Friday, September 8, 2017

California Cheap Skates Summer 2010.









What a difference sixteen years makes.

In the time since the early 1990s, CCS catalogs ballooned in size from around thirty pages all the way up to ninety pages. You sure got a lot more clothing and shoe options as the industry had grown substantially. The internet was starting to render print catalogs a moot point, but they were trying really hard.

I'm usually never one to say a given era of skateboarding was better than another and I avoid the trap that nostalgia can be. Each time period has its pluses and minuses. 1994 was not wholly better or worse than 2010 for example. They were just different. That being said, all I can say is "YIKES!" about a whole lot of the board graphics in this catalog.

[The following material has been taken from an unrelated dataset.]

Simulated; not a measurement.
{"fragment": "SiHCl2", "formula": "SiHCl2", "covered_by": "Cl*, 10 in the cell, or 8.5 a nm²", "face": "CoSi(100)", "about": "Part of a network of reactions for the thermal atomic layer deposition of CoSi on itself. The slab was cut from the crystal at rev-vdW-DF2's lattice (a = 4.419 Å), and is 7.5 Å thick, with its lowest 50% of atoms held and Co and Si outermost. In rev-vdW-DF2 it had the lowest surface energy, by only 1 to 3%, of 29 endings of 6 low-index faces that aren't polar, each in its smallest cell, at chemical potentials midway between those of the film's equilibria with its two neighbouring solids. In rev-vdW-DF2's tests of this slab with Cl, CO and an adatom, a finer k-mesh than the energies' moved an energy of adsorption by up to 0.008 eV (0.5%), a wider cell (where the site was the same) by 0.005 eV (0.3%), and more held layers by 0.01 eV (0.7%), where the percentages are of those energies' mean size. The clean slab has no moment in rev-vdW-DF2, but r²SCAN+rVV10 has a magnetic state that is 20 meV an atom lower, which isn't used.", "method": "Plane-wave PAW DFT in our DFT code. rev-vdW-DF2 made the structures and vibrations, from starts that learned potentials proposed, and r²SCAN+rVV10, optB88-vdW and RPBE are single points on those structures. optB88-vdW is close kin to rev-vdW-DF2, so their agreement shows little. RPBE has no dispersion, so it binds large fragments too weakly, to the slab and to each other. A star marks what is adsorbed. Energies are electronic, with no zero-point energy unless they say so. PET-MAD ran with D3 dispersion. The slab is Co48Si48, with its lowest 48 atoms held, in a cell of 1.17 nm² by 25 Å, with a dipole correction. Its k-mesh is 2×2 shifted for structures and 3×3 for energies, which are extrapolated from a Gaussian smearing of 0.2 eV. Each energy had a search for lower electronic states. rev-vdW-DF2's also tested for a magnet, and the other methods have spin only where it found one. In a bond or a structure the slab's atoms are marked (s) and the layer's (l), and z is from the slab's highest atom under the layer alone. Atoms count as bonded within 1.22 times the sum of their covalent radii plus 0.1 Å, and hollows of different stacking aren't told apart. The layer's copies are spectators, and whatever the equation names is added to them. Every structure has that same count, which stay whole on the slab but are arranged anew, and its energy is taken against the layer alone, as its own search arranged it, which needn't be the lowest way. What is added can squeeze the spectators into the rest of a small cell, which can cost more than on a wide face at this coverage. Only a metal atom that is added, bare or in a complex, may bond to spectators, and not if one of its ligands is their like. Any other bond to one counts as another species, and so as another step. Whether such a layer would form, or last at a process's temperature, isn't tested here.", "the_layer_alone_in_rev-vdW-DF2": {"copies_by_their_bonds": {"Cl to 1 Co and 1 Si": 8, "Cl to 1 Si": 2}, "it_rebuilds_the_face": "It moves atoms of the slab by up to about 1.1 Å."}, "known_errors": ["Against 9 binding energies of H, O and small molecules on Ru, Rh and Ir, derived from measurements, the mean absolute error was 0.33 eV (29% of the mean size) in rev-vdW-DF2, 0.49 (43%) in r²SCAN+rVV10, 0.33 (29%) in optB88-vdW and 0.29 (25%) in RPBE. In rev-vdW-DF2, all of them were too strong. RPBE's error is mostly that of NH₃ and two alkanes, which it binds too weakly or not at all. In rev-vdW-DF2, 7 differences between them of over 0.2 eV (0.61 on average) were 25% off, and 100% had the right sign. So rev-vdW-DF2 missed our pass mark (0.2 eV and 25%, with differences under 50% off and 85% right in sign). Trends between faces are barely tested. No measured case had a halogen, a precursor or a large ligand, or was on Mo or a compound.", "That check is of clean faces. Among spectators only two values were checked, water's binding among O on Ru and CO's barrier to burning among O on Rh (with 0.44 of a layer, against the measured 0.5), and the mean absolute error was 0.18 eV (20% of the mean size) in rev-vdW-DF2, 0.33 (37%) in r²SCAN+rVV10, 0.18 (21%) in optB88-vdW and 0.27 (30%) in RPBE. These are too few for a pass.", "A lower arrangement may exist. For 28 of 280 early fragments on covered faces, a saddle's descent lay over 0.07 eV below the search's state: for two large precursors by about 1 eV, or a third of their binding, and otherwise by up to 0.4 eV.", "Of 161 random states and tops on covered faces, a search twice as long from another seed found one lower by over 0.1 eV for 29 (18%), by 1.12 eV at most, and only a higher one for 25. It found one for 1 of the 2 that had none.", "In 14 random cases with no spin in the narrower cells, VASP's r²SCAN+rVV10 gave the saddles' heights over their two ends within 0.008 eV of this program's on average (1.0% of their mean size), and 0.04 eV at worst."], "search": "The learned potential PET-MAD relaxed 124 starts, and then 64 changes to the lowest. Some were set aside, as a spectator rose out of contact with the slab (38 starts); it bonded to a spectator (37 starts); it broke up (6 starts); one of the slab's atoms left its site (3 starts); two spectators came within bonding distance (1 start). Another learned potential relaxed the lowest again. DFT relaxed 5 of the proposed structures.", "reaction": "2 HCl(g) + SiH4(g) → SiHCl2* + 2.5 H2(g)", "its_energy_eV": {"covered": {"rev-vdW-DF2": -0.77, "r²SCAN+rVV10": -0.71, "optB88-vdW": -0.77, "RPBE": 0.89, "range": "1.66 eV, 211% of their mean size (0.06 eV without RPBE)", "signs": "differ"}, "clean": {"rev-vdW-DF2": -3.11, "r²SCAN+rVV10": -3.41, "optB88-vdW": -2.99, "RPBE": -2.01}}, "rise_from_the_clean_face_eV": {"rev-vdW-DF2": 2.35, "r²SCAN+rVV10": 2.7, "optB88-vdW": 2.22, "RPBE": 2.9, "range": "0.68 eV, 27% of their mean size (0.48 eV without RPBE)", "signs": "agree"}, "in_rev-vdW-DF2": {"bonded": "Si to 1 Co", "bonded_on_the_clean_face": "Si to 2 Co and 3 Si; H to 1 Co; Cl to 1 Co", "bonds_to_the_slab_Å": {"Si2–Co(s)": [2.33]}, "own_bonds_Å": {"Cl1–Si2": 2.09, "Si2–H3": 1.48, "Si2–Cl4": 2.12}, "bader_charge_e": -0.02, "bader_charges_e": {"Cl1": -0.71, "Si2": 2.0, "H3": -0.61, "Cl4": -0.7}, "work_function_eV": {"the_layer_alone": 5.66, "with_it": 6.15}, "moment_of_the_cell_μB": 0.86, "wavenumbers_cm-1": "81 88 99 119 124 206 242 454 485 758 834 2162", "to_the_nearest_spectators_Å": ["Cl1–Cl(l) 3.17", "Cl4–Cl(l) 3.22", "Cl4–Cl(l) 3.23"], "structure_Å": "Cl1 0.00 0.00 2.84; Si2 -0.75 -1.48 1.56; H3 -2.11 -1.61 2.13; Cl4 0.23 -3.19 2.32; Co(s) -0.68 -1.41 -0.77; Cl(l) -0.87 1.88 0.43; Cl(l) 2.96 -4.61 1.39; Cl(l) -0.68 -5.84 0.71"}, "doubts": ["Some of these results are doubtful; see the notes after them."], "notes_on_the_results": {"doubts": ["SiHCl2*, with the layer, moves an atom of the slab by about 1.2 Å, so it doesn't simply lie on the face as that was cut.", "SiHCl2* has a moment, but r²SCAN+rVV10 would make the whole slab a magnet. So that method ran without spin, and its energy includes rev-vdW-DF2's change with spin, of -0.01 eV.", "SiHCl2* has a rearranged layer or slab, and by themselves those relax to 1.24 eV above the reference layer in rev-vdW-DF2. That may be the cost of making room, or the search may have missed a lower surface, so its energy may be up to that much too high."]}, "run_times": ["a search for a fragment's layers with the learned potential PET-MAD (114 atoms): 3,923 s on 16 vCPUs (AMD EPYC).", "anneals by molecular dynamics, and relaxations with a learned potential, and not DFT (106 atoms): 85 s on one shared H100.", "relaxations with a learned potential, and not DFT, 2 runs (106 to 110 atoms): 1 to 2 s each on one shared H100.", "rev-vdW-DF2 relaxation of a slab in our DFT code, 10 runs (106 to 110 atoms): 100 to 472 s each on 16 vCPUs (AMD EPYC, Intel Xeon).", "rev-vdW-DF2 single point on a slab in our DFT code, with a search for lower electronic states, 4 runs (106 to 110 atoms): 36 to 1,899 s each on 16 vCPUs (AMD EPYC, Intel Xeon).", "a search for a fragment's poses with the learned potential PET-MAD (100 atoms): 663 s on 16 vCPUs (AMD EPYC).", "a search for a fragment's poses among spectators with the learned potential PET-MAD (110 atoms): 904 s on 16 vCPUs (Intel Xeon).", "r²SCAN+rVV10 single point on a slab in our DFT code, with a search for lower electronic states, 2 runs (106 to 110 atoms): 188 to 712 s each on 16 vCPUs (AMD EPYC, Intel Xeon).", "optB88-vdW single point on a slab in our DFT code, with a search for lower electronic states (106 atoms): 56 s on 16 vCPUs (AMD EPYC).", "RPBE single point on a slab in our DFT code, with a search for lower electronic states (106 atoms): 47 s on 16 vCPUs (AMD EPYC).", "rev-vdW-DF2 force constants of an adsorbate by finite differences in our DFT code (110 atoms): 325 s on 16 vCPUs (AMD EPYC).", "optB88-vdW single point on a slab in our DFT code, with a search for lower electronic states (110 atoms): 924 s on 32 vCPUs (AMD EPYC).", "RPBE single point on a slab in our DFT code, with a search for lower electronic states (110 atoms): 920 s on 32 vCPUs (Intel Xeon)."]}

The truck choices expanded with lots more colors and even signature model trucks with custom colorways. It looks like a lot of people were riding thinner boards in 2010 because trucks come mostly in two sizes: 7.75" or 8". I didn't recall boards still being smaller back then.

In terms of wheels, sizes had evened out in the low to mid 50s. Spitfire, Bones, and Ricta were dominating the selection. The plastic core trend was still there, which never made sense to me. I was riding whatever Spitfires that were 56 mm and white. Or basically the same type of wheels I've been using for the last fifteen years or so. It's odd to consider how much rapidly skateboarding changed over a few years in the early 1990s versus how I've been riding the same shape boards from the same company for three years now. The more things change, the more they stay the same.

There will be something for next week. I don't really know what yet. Maybe Bueno.

The Brian Anderson photo credited to a CMRO. No idea who that is. The Muska?